Alt-rock record about loss, reflection and growing older
The British alternative rock band Doves have a history of new beginnings. Jez and Andy Williams, twin brothers from the Manchester area, formed a band with their friend Jimi Goodwin during their high school days. They performed songs around town, but like most high school bands, they didn’t think they would last. The band was left behind, until the trio all met each other again at a nightclub a few years later. It had to be fate–and so Sub Sub was born.
Yes, that’s right–Doves were originally Sub Sub, a band who made dancehall tunes and a perfect fit for the British club scene. In 1993, they released the hit song “Ain’t No Love (Ain’t No Use),” which reached number three on the UK charts. Sub Sub’s music career was thriving until tragedy struck in 1996, when their studio caught on fire. With everything destroyed, it was clear that they had a second chance to begin again. Leaving Sub Sub and its dance music in the flames, a new band was born. What rose from the ashes was Doves and their new and improved alternative rock style.
Throughout their career, the band released a total of four albums and had been on multiple tours before deciding to take a break in 2009. Now, Doves are back from their nearly 11-year hiatus with a crescendo. The Universal Want was released on September 11th, 2020, and in many ways, it sounds like a time capsule. Complete with a 2000s rock sound and nods to their dance music days, it’s clear that the world was due for another Doves album. It’s sad at times and triumphant at others, with intense lyrics that audience members won’t want to stop listening to.
The album begins with a 50-second introduction, setting the mysterious and solemn tone for the album, followed by its first single, “Carousels.” It has the catchy lyric, “oh, I’m gonna take you down, back to the old fairgrounds,” and is one of the slightly happier songs on the album, with a wistful beat. It sounds nostalgic, and that’s because it is. In an interview with NME, Doves revealed that the song is about their childhood and the fairgrounds they used to frequent in Wales. It’s one of the only distinctly youthful songs on the album, and yet it still has a touch of maturity.
Along with the theme of lost youth comes a sense of honesty and yearning, as well as themes of self help. “Cycle of Hurt” is intense and can be seen as a cry for help. It starts off with a robotic voice saying that “I need to end this cycle of hurt” before leading into the song. It ends with the repeated lyrics “it’s a trap, it’s a trick,” referring to the never ending cycle of bad habits, whatever they may be.
“Cathedrals of the Mind,” another single off the album, starts out with a sorrowful synth melody before leading into a rock beat. The vocals on this track take the form of an elongated raspy sigh, and the lyrics bring an insight to loss. The song was recorded on the same day as David Bowie’s death in 2016, and while it may not be entirely about Bowie, there are elements of sadness surrounding the singer’s death within the lyrics: “in the dance halls, calling out your name.”

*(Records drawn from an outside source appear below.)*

-2.2: 1.00 0.34 0.00 0.04 0.01 0.04
-2.0: 1.20 0.42 0.00 0.04 0.01 0.03
-1.8: 1.34 0.49 0.00 0.05 0.01 0.02
-1.6: 1.42 0.54 0.00 0.05 0.01 0.02
-1.4: 1.52 0.59 0.00 0.06 0.02 0.01
-1.2: 1.60 0.64 0.00 0.06 0.02 0.01
-1.0: 1.44 0.58 0.00 0.07 0.03 0.01
-0.8: 1.44 0.57 0.00 0.08 0.05 0.01
-0.6: 1.41 0.53 0.00 0.13 0.07 0.01
-0.4: 1.00 0.34 0.00 0.16 0.07 0.01
-0.2: 0.60 0.20 0.00 0.11 0.06 0.00
0.0: 0.17 0.05 0.00 0.03 0.02 0.00
0.2: 0.01 0.00 0.00 0.00 0.00 0.00
1.8: 0.03 0.01 0.00 0.01 0.00 0.00
2.0: 0.40 0.09 0.00 0.16 0.00 0.00
2.2: 0.70 0.17 0.00 0.28 0.00 0.01
2.4: 0.29 0.07 0.00 0.12 0.00 0.00
2.6: 0.01 0.00 0.00 0.01 0.00 0.00
3.6: 0.02 0.00 0.00 0.00 0.00 0.01
3.8: 0.10 0.00 0.00 0.00 0.00 0.04
4.0: 0.22 0.01 0.00 0.00 0.00 0.08
4.2: 0.31 0.02 0.00 0.00 0.00 0.11
4.4: 0.49 0.03 0.00 0.00 0.00 0.17
4.6: 0.52 0.04 0.00 0.00 0.00 0.18
4.8: 0.56 0.05 0.01 0.00 0.00 0.20
5.0: 0.66 0.06 0.01 0.00 0.00 0.24
5.2: 0.68 0.07 0.01 0.00 0.00 0.25
5.4: 0.64 0.07 0.01 0.00 0.00 0.24
5.6: 0.71 0.08 0.01 0.00 0.00 0.27
5.8: 0.57 0.07 0.01 0.00 0.00 0.22
6.0: 0.45 0.06 0.01 0.00 0.00 0.17
6.2: 0.31 0.04 0.01 0.00 0.00 0.12
6.4: 0.16 0.02 0.00 0.00 0.00 0.06
6.6: 0.03 0.00 0.00 0.00 0.00 0.01
7.0: 0.02 0.00 0.03 0.00 0.00 0.00
7.2: 0.27 0.03 0.41 0.00 0.00 0.01
7.4: 0.37 0.04 0.55 0.00 0.00 0.01
7.6: 0.05 0.01 0.08 0.00 0.00 0.00
8.0: 0.02 0.00 0.00 0.00 0.00 0.00
8.2: 0.14 0.01 0.00 0.00 0.00 0.01
8.4: 0.36 0.01 0.01 0.00 0.00 0.01
8.6: 0.46 0.02 0.01 0.00 0.00 0.02
8.8: 0.48 0.02 0.01 0.00 0.00 0.02
9.0: 0.60 0.03 0.02 0.00 0.00 0.02

Density of states of S2, smeared by 0.1 eV. The gap on the k-mesh is 1.93 eV. The valence top has most weight on Cl p, and the conduction bottom on Pt d. No bands along a path were calculated for this cell of 42 atoms. The projection on Pt s passes the total in places, and is unreliable there.

S20, an ordered state, has 28 atoms in the cell that was calculated.
Relaxed:
P21/m; a 6.938, b 11.224, c 9.872, α 90.0, β 100.7, γ 90.0
Pt 2e 0.843 0.250 0.903
Pb 2e 0.314 0.250 0.716
Pb 4f 0.267 0.061 0.315
Cl 2e 0.080 0.250 0.448
Cl 4f 0.928 0.897 0.120
Cl 4f 0.387 0.897 0.075
Cl 4f 0.673 0.510 0.395
Cl 2e 0.946 0.250 0.138
Cl 2e 0.730 0.250 0.661
Cl 2e 0.523 0.750 0.746
Pt has 6 Cl at 2.30–2.37 Å; Pb has 5 or 8 Cl at 2.70–3.23 Å (uncounted ones from 3.31).
By those neighbours, no two Pt share an anion; the Pb polyhedra share edges with one another and form chains. All the bonds between cations and anions together form sheets.
Volume 26.98 Å³/atom. Energy +4.8 meV/atom above DFT's lowest, where the learned potential had +6.4 above its own lowest of these.
On the final k-mesh, 4×3×2, the largest force is 0.029 eV/Å.
The gap is 1.89 eV, and the smallest direct one 1.99 eV.
The valence top lies at B, and is 56% Cl p, 24% Pb s and 18% Pt d. Its inverse masses along x, y and z are 0.28, 0.53 and 0.67 per electron mass.
The conduction bottom lies at Y_2, and is 64% Pt d, 32% Cl p and 4% Cl s. Its inverse masses along x, y and z are 1.18, 0.66 and 0.06 per electron mass.
The relaxation and the bands in r²SCAN+rVV10 took 21.78 CPU core-hours.
In our DFT code, on that code's own k-mesh, r²SCAN without rVV10 gives a gap of 1.99 eV and the hybrid with 22.8% exact exchange 3.56 eV. That share is 1/ε∞, with ε∞ = 4.39 from r²SCAN's linear response for S1, since this one's own ε∞ wasn't calculated. Adding the shift gives 3.46 eV.

S252, an ordered state, has 56 atoms in the cell that was calculated.
Relaxed:
P1; a 11.413, b 12.296, c 12.635, α 96.3, β 107.4, γ 113.8
Pt 0.455 0.358 0.614
Pt 0.967 0.597 0.341
Pt 0.483 0.864 0.116
Pt 0.944 0.098 0.855
Pb 0.436 0.117 0.353
Pb 0.019 0.364 0.138
Pb 0.875 0.453 0.700
Pb 0.358 0.201 0.945
Pb 0.533 0.012 0.777
Pb 0.742 0.016 0.511
Pb 0.409 0.584 0.838
Pb 0.984 0.840 0.586
Pb 0.905 0.967 0.192
Pb 0.372 0.675 0.452
Pb 0.567 0.518 0.257
Pb 0.038 0.751 0.008
Cl 0.926 0.490 0.932
Cl 0.477 0.964 0.531
Cl 0.590 0.272 0.708
Cl 0.039 0.100 0.717
Cl 0.835 0.095 0.984
Cl 0.317 0.443 0.524
Cl 0.269 0.985 0.735
Cl 0.800 0.753 0.991
Cl 0.418 0.258 0.189
Cl 0.986 0.714 0.765
Cl 0.150 0.946 0.238
Cl 0.598 0.200 0.972
Cl 0.075 0.016 0.962
Cl 0.789 0.425 0.198
Cl 0.297 0.164 0.489
Cl 0.571 0.397 0.490
Cl 0.332 0.318 0.735
Cl 0.612 0.550 0.742
Cl 0.146 0.771 0.486
Cl 0.816 0.183 0.748
Cl 0.951 0.003 0.435
Cl 0.494 0.462 0.021
Cl 0.613 0.762 0.176
Cl 0.094 0.644 0.224
Cl 0.848 0.555 0.464
Cl 0.350 0.965 0.059
Cl 0.312 0.509 0.235
Cl 0.751 0.230 0.474
Cl 0.414 0.740 0.685
Cl 0.082 0.217 0.260
Cl 0.125 0.468 0.725
Cl 0.642 0.727 0.474
Cl 0.070 0.474 0.400
Cl 0.768 0.906 0.745
Cl 0.287 0.675 0.019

“The Universal Want,” the song that inspired the album title, is philosophical in its lyrics, posing the thoughtful question: “this is the end of God, the sun above, how long ‘til we see what I really want?” It’s slow and grueling before leading to a bright build-up with a dance beat at the end. The album finishes with a slow nature-themed song, “Forest House.” It’s playful, and it nestles the listeners right into a peaceful serenity–a perfect end to the album.
Doves proves that having a second beginning can be a wonderful thing. From the initial destruction of their studio, to the end of their hiatus, Doves have always stood strong. Without those second beginnings, The Universal Want wouldn’t exist, and that would truly be a shame.